=== What to do ===
Once the line containing "Ti4SnO10 (P-1), relaxed" is found in the entries below, restate it and each following line word for word, stopping after the line containing "Relaxed point defects in SnHf3O8 (P1)".

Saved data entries
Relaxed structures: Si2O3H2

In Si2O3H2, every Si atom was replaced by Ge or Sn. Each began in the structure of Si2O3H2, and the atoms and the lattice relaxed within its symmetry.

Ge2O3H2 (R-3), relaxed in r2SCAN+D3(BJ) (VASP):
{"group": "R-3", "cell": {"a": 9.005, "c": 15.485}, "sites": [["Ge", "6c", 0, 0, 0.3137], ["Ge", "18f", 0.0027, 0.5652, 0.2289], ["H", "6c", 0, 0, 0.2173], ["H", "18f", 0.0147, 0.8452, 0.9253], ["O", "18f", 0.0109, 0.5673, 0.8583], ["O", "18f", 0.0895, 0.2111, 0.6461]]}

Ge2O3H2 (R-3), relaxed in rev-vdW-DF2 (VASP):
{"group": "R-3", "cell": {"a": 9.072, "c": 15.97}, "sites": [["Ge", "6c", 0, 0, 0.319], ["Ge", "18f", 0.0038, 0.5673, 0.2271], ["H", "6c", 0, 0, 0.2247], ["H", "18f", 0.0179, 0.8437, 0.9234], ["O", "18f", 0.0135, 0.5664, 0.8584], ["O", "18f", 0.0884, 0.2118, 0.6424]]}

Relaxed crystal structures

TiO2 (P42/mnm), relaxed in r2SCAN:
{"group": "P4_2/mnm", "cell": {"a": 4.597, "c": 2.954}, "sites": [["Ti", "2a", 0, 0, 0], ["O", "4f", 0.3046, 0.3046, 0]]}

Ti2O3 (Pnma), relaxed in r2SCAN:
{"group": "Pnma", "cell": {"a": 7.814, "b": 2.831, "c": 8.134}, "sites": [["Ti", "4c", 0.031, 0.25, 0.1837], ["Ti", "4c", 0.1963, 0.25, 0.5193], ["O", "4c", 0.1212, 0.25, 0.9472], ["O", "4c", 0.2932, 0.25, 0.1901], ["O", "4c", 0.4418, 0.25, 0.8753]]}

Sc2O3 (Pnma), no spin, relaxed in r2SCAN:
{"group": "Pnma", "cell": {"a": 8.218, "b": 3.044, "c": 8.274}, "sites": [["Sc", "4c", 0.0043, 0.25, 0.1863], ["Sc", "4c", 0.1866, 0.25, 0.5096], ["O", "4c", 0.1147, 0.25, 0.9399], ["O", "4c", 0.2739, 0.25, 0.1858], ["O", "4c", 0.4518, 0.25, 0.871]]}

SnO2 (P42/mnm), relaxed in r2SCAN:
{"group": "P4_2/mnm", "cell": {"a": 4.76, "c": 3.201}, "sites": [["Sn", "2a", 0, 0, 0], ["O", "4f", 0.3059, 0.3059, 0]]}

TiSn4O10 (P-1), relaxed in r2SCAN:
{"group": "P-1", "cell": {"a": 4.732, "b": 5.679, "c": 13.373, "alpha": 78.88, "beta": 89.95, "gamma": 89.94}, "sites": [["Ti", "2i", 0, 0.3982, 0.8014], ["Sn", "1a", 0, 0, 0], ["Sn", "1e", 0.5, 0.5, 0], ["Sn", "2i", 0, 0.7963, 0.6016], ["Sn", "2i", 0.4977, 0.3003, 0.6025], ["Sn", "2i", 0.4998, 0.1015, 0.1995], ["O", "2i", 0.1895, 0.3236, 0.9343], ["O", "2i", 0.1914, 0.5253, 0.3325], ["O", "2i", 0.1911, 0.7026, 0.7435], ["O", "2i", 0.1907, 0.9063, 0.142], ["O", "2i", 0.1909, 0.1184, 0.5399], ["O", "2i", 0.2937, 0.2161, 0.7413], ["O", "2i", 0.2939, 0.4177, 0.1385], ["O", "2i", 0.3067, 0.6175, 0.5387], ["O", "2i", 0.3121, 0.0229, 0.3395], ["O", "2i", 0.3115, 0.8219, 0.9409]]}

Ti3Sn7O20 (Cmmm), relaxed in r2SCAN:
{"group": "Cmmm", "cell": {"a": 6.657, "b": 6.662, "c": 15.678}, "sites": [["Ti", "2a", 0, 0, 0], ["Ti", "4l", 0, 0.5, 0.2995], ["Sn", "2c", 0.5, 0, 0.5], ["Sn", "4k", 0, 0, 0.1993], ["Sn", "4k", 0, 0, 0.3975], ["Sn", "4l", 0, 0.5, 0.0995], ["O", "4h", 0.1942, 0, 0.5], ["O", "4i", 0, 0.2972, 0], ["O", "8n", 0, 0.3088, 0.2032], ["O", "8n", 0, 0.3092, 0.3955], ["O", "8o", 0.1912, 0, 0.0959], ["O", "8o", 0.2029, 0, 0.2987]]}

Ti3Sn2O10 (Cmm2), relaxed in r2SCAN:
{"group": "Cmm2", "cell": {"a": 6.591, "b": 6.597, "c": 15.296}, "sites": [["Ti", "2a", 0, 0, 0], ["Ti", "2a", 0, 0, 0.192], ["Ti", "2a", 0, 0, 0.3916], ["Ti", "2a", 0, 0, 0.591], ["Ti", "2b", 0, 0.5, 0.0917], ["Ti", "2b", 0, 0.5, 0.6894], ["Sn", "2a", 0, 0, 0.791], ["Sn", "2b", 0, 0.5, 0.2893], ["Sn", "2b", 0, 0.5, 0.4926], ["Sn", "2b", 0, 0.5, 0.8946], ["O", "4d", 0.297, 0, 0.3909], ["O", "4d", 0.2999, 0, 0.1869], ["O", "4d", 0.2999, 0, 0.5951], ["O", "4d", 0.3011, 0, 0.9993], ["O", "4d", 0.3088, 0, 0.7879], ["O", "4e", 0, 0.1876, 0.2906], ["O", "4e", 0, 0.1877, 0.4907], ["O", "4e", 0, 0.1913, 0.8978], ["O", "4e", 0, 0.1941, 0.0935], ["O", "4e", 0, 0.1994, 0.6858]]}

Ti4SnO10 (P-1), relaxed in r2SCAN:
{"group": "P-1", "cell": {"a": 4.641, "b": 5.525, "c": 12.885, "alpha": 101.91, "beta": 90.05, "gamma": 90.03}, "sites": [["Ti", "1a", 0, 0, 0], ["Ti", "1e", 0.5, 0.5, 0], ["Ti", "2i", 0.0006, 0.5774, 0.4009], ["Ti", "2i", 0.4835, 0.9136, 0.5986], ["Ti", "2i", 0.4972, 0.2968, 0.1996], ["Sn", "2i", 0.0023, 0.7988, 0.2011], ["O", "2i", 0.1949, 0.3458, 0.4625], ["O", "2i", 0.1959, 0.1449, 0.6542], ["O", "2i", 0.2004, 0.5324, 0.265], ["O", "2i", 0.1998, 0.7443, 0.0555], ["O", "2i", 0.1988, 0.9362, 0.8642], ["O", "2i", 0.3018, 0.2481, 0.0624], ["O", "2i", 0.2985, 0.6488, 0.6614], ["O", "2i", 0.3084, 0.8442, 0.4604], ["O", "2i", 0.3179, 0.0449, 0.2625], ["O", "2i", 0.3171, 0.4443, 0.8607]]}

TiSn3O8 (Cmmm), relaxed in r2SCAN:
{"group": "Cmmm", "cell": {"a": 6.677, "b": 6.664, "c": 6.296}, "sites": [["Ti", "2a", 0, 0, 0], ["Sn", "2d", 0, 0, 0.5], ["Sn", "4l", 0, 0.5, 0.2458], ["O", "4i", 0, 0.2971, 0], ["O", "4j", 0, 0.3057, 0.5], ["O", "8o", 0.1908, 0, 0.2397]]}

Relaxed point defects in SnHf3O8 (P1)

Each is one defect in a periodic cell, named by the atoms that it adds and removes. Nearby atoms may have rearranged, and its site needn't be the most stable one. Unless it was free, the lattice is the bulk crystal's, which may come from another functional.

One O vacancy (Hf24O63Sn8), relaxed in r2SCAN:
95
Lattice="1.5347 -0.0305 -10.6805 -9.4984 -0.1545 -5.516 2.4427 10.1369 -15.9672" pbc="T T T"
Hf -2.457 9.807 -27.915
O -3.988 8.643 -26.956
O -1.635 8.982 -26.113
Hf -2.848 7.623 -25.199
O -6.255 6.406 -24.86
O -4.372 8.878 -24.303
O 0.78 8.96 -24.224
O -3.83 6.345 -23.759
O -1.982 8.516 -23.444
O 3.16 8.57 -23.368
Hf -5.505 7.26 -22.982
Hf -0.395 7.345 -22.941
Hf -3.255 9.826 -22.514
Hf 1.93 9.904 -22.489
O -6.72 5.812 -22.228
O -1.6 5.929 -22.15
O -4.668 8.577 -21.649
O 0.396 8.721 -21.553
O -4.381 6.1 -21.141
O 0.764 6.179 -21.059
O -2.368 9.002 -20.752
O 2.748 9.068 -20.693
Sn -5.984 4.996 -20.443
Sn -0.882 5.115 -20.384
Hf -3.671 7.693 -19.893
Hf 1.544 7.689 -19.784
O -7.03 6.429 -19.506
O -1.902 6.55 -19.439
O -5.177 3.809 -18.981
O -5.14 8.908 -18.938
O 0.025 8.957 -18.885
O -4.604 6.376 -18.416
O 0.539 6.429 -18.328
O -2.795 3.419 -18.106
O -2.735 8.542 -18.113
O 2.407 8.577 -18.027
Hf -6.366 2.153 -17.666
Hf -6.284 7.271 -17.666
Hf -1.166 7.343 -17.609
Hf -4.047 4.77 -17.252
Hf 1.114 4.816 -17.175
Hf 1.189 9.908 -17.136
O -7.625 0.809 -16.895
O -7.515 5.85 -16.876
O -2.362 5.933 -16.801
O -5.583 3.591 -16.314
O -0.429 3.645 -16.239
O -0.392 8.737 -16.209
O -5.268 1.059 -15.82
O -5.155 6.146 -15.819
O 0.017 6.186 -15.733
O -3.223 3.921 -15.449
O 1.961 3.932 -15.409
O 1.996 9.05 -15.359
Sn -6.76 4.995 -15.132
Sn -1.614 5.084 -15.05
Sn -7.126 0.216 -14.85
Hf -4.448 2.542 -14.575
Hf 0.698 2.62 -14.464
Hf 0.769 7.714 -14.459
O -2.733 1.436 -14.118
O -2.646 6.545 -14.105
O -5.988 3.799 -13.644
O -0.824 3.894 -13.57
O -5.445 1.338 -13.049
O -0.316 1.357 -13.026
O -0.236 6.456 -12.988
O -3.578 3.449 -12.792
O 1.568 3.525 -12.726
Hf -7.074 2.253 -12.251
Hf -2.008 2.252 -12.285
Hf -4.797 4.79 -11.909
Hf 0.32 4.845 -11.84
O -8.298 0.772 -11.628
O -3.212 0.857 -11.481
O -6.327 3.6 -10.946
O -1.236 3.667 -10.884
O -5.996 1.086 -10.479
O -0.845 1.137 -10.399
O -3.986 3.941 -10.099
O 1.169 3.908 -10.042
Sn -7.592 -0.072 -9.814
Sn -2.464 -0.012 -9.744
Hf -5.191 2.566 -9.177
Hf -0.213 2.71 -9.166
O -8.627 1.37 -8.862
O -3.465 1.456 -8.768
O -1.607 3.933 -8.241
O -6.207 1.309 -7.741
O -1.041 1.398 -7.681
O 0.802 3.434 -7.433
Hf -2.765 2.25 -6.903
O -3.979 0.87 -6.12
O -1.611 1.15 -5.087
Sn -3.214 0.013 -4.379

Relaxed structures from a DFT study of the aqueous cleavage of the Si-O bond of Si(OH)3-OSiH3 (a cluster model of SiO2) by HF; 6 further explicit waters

=== The completed task ===
Ti4SnO10 (P-1), relaxed in r2SCAN:
{"group": "P-1", "cell": {"a": 4.641, "b": 5.525, "c": 12.885, "alpha": 101.91, "beta": 90.05, "gamma": 90.03}, "sites": [["Ti", "1a", 0, 0, 0], ["Ti", "1e", 0.5, 0.5, 0], ["Ti", "2i", 0.0006, 0.5774, 0.4009], ["Ti", "2i", 0.4835, 0.9136, 0.5986], ["Ti", "2i", 0.4972, 0.2968, 0.1996], ["Sn", "2i", 0.0023, 0.7988, 0.2011], ["O", "2i", 0.1949, 0.3458, 0.4625], ["O", "2i", 0.1959, 0.1449, 0.6542], ["O", "2i", 0.2004, 0.5324, 0.265], ["O", "2i", 0.1998, 0.7443, 0.0555], ["O", "2i", 0.1988, 0.9362, 0.8642], ["O", "2i", 0.3018, 0.2481, 0.0624], ["O", "2i", 0.2985, 0.6488, 0.6614], ["O", "2i", 0.3084, 0.8442, 0.4604], ["O", "2i", 0.3179, 0.0449, 0.2625], ["O", "2i", 0.3171, 0.4443, 0.8607]]}

TiSn3O8 (Cmmm), relaxed in r2SCAN:
{"group": "Cmmm", "cell": {"a": 6.677, "b": 6.664, "c": 6.296}, "sites": [["Ti", "2a", 0, 0, 0], ["Sn", "2d", 0, 0, 0.5], ["Sn", "4l", 0, 0.5, 0.2458], ["O", "4i", 0, 0.2971, 0], ["O", "4j", 0, 0.3057, 0.5], ["O", "8o", 0.1908, 0, 0.2397]]}

Relaxed point defects in SnHf3O8 (P1)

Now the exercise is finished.